Republican FCC Commissioner Calls Harris ‘SNL’ Appearance a ‘Blatant’ Dodge of Equal Time Rule, NBC Airs Trump Ad in Response

The Trump campaign says the GOP candidate wasn’t invited to appear on the show

Kamala Harris’ appearance on “Saturday Night Live” this weekend was a “clear and blatant effort to evade the FCC’s Equal Time rule,” FCC Commissioner Brendan Carr wrote this weekend on X, prompting NBC to air a pair of Trump ads during peak watch hours Sunday.

“The purpose of the rule is to avoid exactly this type of biased and partisan conduct — a licensed broadcaster using the public airwaves to exert its influence for one candidate on the eve of an election,” Carr wrote.

“Unless the broadcaster offered Equal Time to other qualifying campaigns,” Carr added. However, a senior adviser for the Donald Trump campaign told Fox News that “SNL” didn’t invite the former president on the show.

In response, NBC aired a Trump spot during a NASCAR playoff race and the same spot again during Sunday Night Football on Sunday evening. The spot saw Trump directly addressing the camera.

“SNL” executive producer Lorne Michaels insisted to the Hollywood Reporter in an interview published last month that he had no plans to invite Harris or Trump on the show, pointing to the same equal time requirement cited by Carr.

“You can’t bring the actual people who are running on because of election laws and the equal-time provisions,” Michaels said. “You can’t have the main candidates without having all the candidates, and there are lots of minor candidates that are only on the ballot in, like, three states and that becomes really complicated.”

The Equal Time rule requires radio and television broadcasters to offer the same access to candidates who are competing for office. The rule was established in 1927 to prevent stations from manipulating election outcomes by providing only one point of view to listeners or viewers.

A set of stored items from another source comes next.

First-principles data

According to optB88-vdW//rev-vdW-DF2, the reaction PhEt* + O* → cyclo[C(CHCH3)CHCHCHCHCH]* + OH* on Ru(0001) (PhEt: ethylbenzene) (remark: not checked against measurements) has a reaction energy relative to isolated adsorbed species, without coadsorbate interactions of 0.15 eV.
According to optB88-vdW//rev-vdW-DF2, the reaction cyclo[CH2CH2CH2CHCHCH]* → chd* + H* on Si-terminated tetragonal MoSi2(112) (chd: 1,3-cyclohexadiene) (remark: not checked against measurements) has a reaction energy relative to isolated adsorbed species, without coadsorbate interactions of -0.32 eV.
At the r2SCAN+rVV10 level, the reaction SiH3* → SiH2* + H* (decomposition of an adsorbed fragment; the group's H moves to a surface Si atom that is three or more bonds from its site, and its Si atom bonds to a surface Si atom that is two bonds from its site) at the two atoms of one dimer (Si-SiH3 and Si-H) on Si(001)-2×1 surface with a single subsurface C atom beneath the reactive site, otherwise clean (surface cell area 2.36 nm²) (remark: not checked against measurements; a state with two lone dangling bonds may have a lower, spin-polarized form) shows an energy change of the reaction of -1.28 eV.
At the RPBE//rev-vdW-DF2 level, AlH₂(acac)* → AlH₂* + acac* on IrAl(110) (Al/Ir termination) (acac: acetylacetonate) (remark: this method puts whole depositions too far uphill; a bond is so stretched that an adsorbate may be little more than its pieces) shows a reaction energy relative to isolated adsorbed species, without coadsorbate interactions of 2.27 eV.
According to RPBE//r2SCAN+rVV10, the reaction CoCp(CO)2 → Co(CO)2* + C5H5* (CoCp(CO)2 = dicarbonyl(cyclopentadienyl)cobalt) on bare TiN(100) slab (1.16 nm² surface unit cell) (remark: not checked against measurements) has a ΔE_rxn (separated reactants → adsorbed products) of 1.16 eV.
At the rev-vdW-DF2 level, the surface reaction CH₂NCH* → CH₂NC* + H* on the Si-terminated IrSi(011) surface (axes b < a < c) (remark: not checked against measurements) shows a reaction energy relative to isolated adsorbed species, without coadsorbate interactions of -0.06 eV.
According to r2SCAN+rVV10//rev-vdW-DF2, the reaction Ti(Cp)* + H* → Ti* + CpH* on Si-terminated TiSi(210) (axes b < c < a) (remark: this method puts whole depositions too far uphill) has a reaction energy relative to isolated adsorbed species, without coadsorbate interactions of 2.37 eV.
According to rev-vdW-DF2//r2SCAN+rVV10, the reaction Hf(NMe2)4 → Hf(NMe2)3* + NMe2* (Hf(NMe2)4 = tetrakis(dimethylamido)hafnium) at a full inhibitor layer of pyridine (bound by pyridine → C5H4N* + H*; 3.8 per nm²), less one molecule per cell, on bare C54-phase TiSi₂(001) (1.57 nm² surface unit cell) (remark: not checked against measurements; the inhibitors move aside, over an unknown barrier; the slab has a lower form) has a ΔE_rxn (separated reactants → adsorbed products) of 0.90 eV.
According to RPBE//rev-vdW-DF2, H abstraction from adsorbed cyclo[CCH₂CH₂CHCHCHCH₂CH] giving adsorbed cyclo[CCH₂CHCHCHCHCH₂CH] and adsorbed H on Al-terminated θ-CuAl₂(001) (remark: not checked against measurements) has a reaction energy relative to isolated adsorbed species, without coadsorbate interactions of 0.42 eV.
At the RPBE//rev-vdW-DF2 level, the reaction Ta(NH3)I4* → TaI4* + NH3* on N-terminated ε-TaN(10-11) (remark: this method puts whole depositions too far uphill) shows a reaction energy relative to isolated adsorbed species, without coadsorbate interactions of -0.54 eV.
According to RPBE//rev-vdW-DF2, AlH(CH₃)(a) → AlH(a) + CH₃(a) at the Al-terminated Al₃Ti(110) surface (remark: this method puts whole depositions too far uphill) has a reaction energy relative to isolated adsorbed species, without coadsorbate interactions of 0.55 eV.
At the r2SCAN+rVV10 level, the reaction Si-O + H2 → Si-H + H-O of one molecule with one Si-O bond in vitreous SiO₂ (one representative site, d(Si–O) = 1.63 Å, ∠Si–O–Si = 128°, attacked Si bound to 4 O, leaving O to 2 Si) (remark: this method missed its lab check on reaction energies; a learned potential made the glass) shows a Δ_rE relative to the infinitely separated molecule and glass, negative if exoergic of 1.61 eV.
At the rev-vdW-DF2 level, the reaction CCO* → CO* + C* on Mo(321) (remark: not checked against measurements) shows a reaction energy relative to isolated adsorbed species, without coadsorbate interactions of 0.04 eV.
According to HSE06-D3(BJ)//r2SCAN+rVV10, the reaction N-H* + Ru(tmm)(CO)3 → N-Ru(CO)3(tmm·H)* (Ru(tmm)(CO)3 = tricarbonyl(trimethylenemethane)ruthenium) at a full inhibitor layer of pivalic acid (bound by tBuCOOH + NH2* → C5H9O2* + NH3; 3.4 per nm²), less one molecule per cell, on amorphous Si₃N₄ with 4.3×10¹⁴ cm⁻² NH₂ and 4.3×10¹⁴ cm⁻² NH (1.16 nm² surface unit cell) (remark: not checked against measurements; its edge-sharing tetrahedra may be unusually reactive; one patch of a glass that a learned potential made; the slab has a lower form) has a ΔE_rxn (separated reactants → adsorbed products) of 1.23 eV.
At the r2SCAN+rVV10 level, the reaction O-H* + Ru(EtCp)2 → O-Ru(EtCp)* + EtCpH (Ru(EtCp)2 = bis(ethylcyclopentadienyl)ruthenium) at a full inhibitor layer of (dimethylamino)trimethylsilane (bound by SiMe3(NMe2) + H* → SiC3H9* + C2H7N; 2.7 per nm²), less one molecule per cell, on amorphous Al₂O₃ with 7.2 OH per 100 Å² of surface (1.11 nm² surface unit cell) (remark: not checked against measurements; one patch of a glass that a learned potential made; the slab has a lower form) shows a ΔE_rxn (separated reactants → adsorbed products) of 0.61 eV and a net reaction energy with reactants and products at infinite separation of 2.04 eV.
At the optB88-vdW//rev-vdW-DF2 level, the reaction CH3CH2CH3* → CH3CH2CH2* + H* on Si-terminated tetragonal WSi2(112) (remark: not checked against measurements) shows a reaction energy relative to isolated adsorbed species, without coadsorbate interactions of -0.85 eV.
At the rev-vdW-DF2//r2SCAN+rVV10 level, the reaction Ru(dmbd)(CO)3 → Ru(CO)3* + dmbd* (Ru(dmbd)(CO)3 = tricarbonyl(2,3-dimethylbutadiene)ruthenium) on clean Pt(111) surface (1.07 nm² surface unit cell) (remark: not checked against measurements; its electronic state is in doubt) shows a ΔE_rxn (separated reactants → adsorbed products) of -1.48 eV.
At the HSE06-D3(BJ)//r2SCAN+rVV10 level, the etch step (*Si)Si(OH)3 → *Si(OH) + Si(OH)2(g) (Si(OH)2 leaving) on Si(111), with one H on each top Si atom (1.15 nm² cell) (remark: r2SCAN+rVV10 missed its lab check on desorption) shows a reaction energy to separated products of 2.36 eV.
At the rev-vdW-DF2 level, the surface reaction Si₃H₈(ads) + F(ads) → SiH₃SiH₂SiH₂(ads) + HF(ads) on Si-terminated PtSi(011) (lattice parameters b < a < c) (remark: not checked against measurements) shows a reaction energy relative to isolated adsorbed species, without coadsorbate interactions of 0.84 eV.
At the r2SCAN+rVV10//rev-vdW-DF2 level, the reaction Ir(MeCp)(cod)* → Ir(cyclo[CCH2CH2CHCHCH2CH2CH])(MeCp)* + H* on Ir(111) (cod: 1,5-cyclooctadiene) (remark: this method puts whole depositions too far uphill) shows a reaction energy relative to isolated adsorbed species, without coadsorbate interactions of -3.00 eV.
At the r2SCAN+rVV10 level, the reaction SiH3(NSi2H6) → SiH2(NSi2H6)* + H* on clean W(110) surface (1.13 nm² surface unit cell) (remark: not checked against measurements) shows a ΔE_rxn (separated reactants → adsorbed products) of -7.32 eV.
According to r2SCAN+rVV10, the reaction H2(g) + Cl* → H* + HCl(g) (exchange with a surface group; the two bonds swap partners) at a surface Ge atom next to Si on Cl-passivated Si(001)-(2×1) (surface cell area 2.36 nm²) (remark: not checked against measurements; other bonds change too) has a net reaction energy including product desorption, from separated reactants to separated products of 0.54 eV, a reaction energy to the adsorbed product state, referenced to the separated reactants, before desorption of 0.40 eV and a desorption energy E_des (gaseous product) of 0.15 eV.
According to optB88-vdW//r2SCAN+rVV10, the reaction MoO2(acac)2 → MoO2(acac)* + acac* (MoO2(acac)2 = bis(acetylacetonato)dioxomolybdenum) on amorphous TiO₂ with 4.1 OH per 100 Å² of surface (1.46 nm² surface unit cell) (remark: not checked against measurements; one patch of a glass that a learned potential made) has a ΔE_rxn (separated reactants → adsorbed products) of -2.16 eV.
According to RPBE//rev-vdW-DF2, the CH₃N(CH₃)CH₂CHN(CH₃)CH₃* + O* → CH₃N(CH₃)CHCHN(CH₃)CH₃* + OH* step on the (0001) surface of Co (remark: not checked against measurements) has a reaction energy relative to isolated adsorbed species, without coadsorbate interactions of 0.15 eV.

Harris joined a visibly emotional Maya Rudolph for the show’s cold open on Saturday night. After Rudolph sat down at a vanity mirror and said, “This is it. The last campaign stopped in Pennsylvania. I wish I could talk to someone who’s been in my shoes, you know, a Black, South Asian woman running for president, preferably from the Bay Area,” the real Harris sat down on the alleged other side of the mirror and said she knew how Rudolph felt.

The pair engaged in an energetic back and forth that concluded with their promise to “keep calm-ala and carry on-ala.”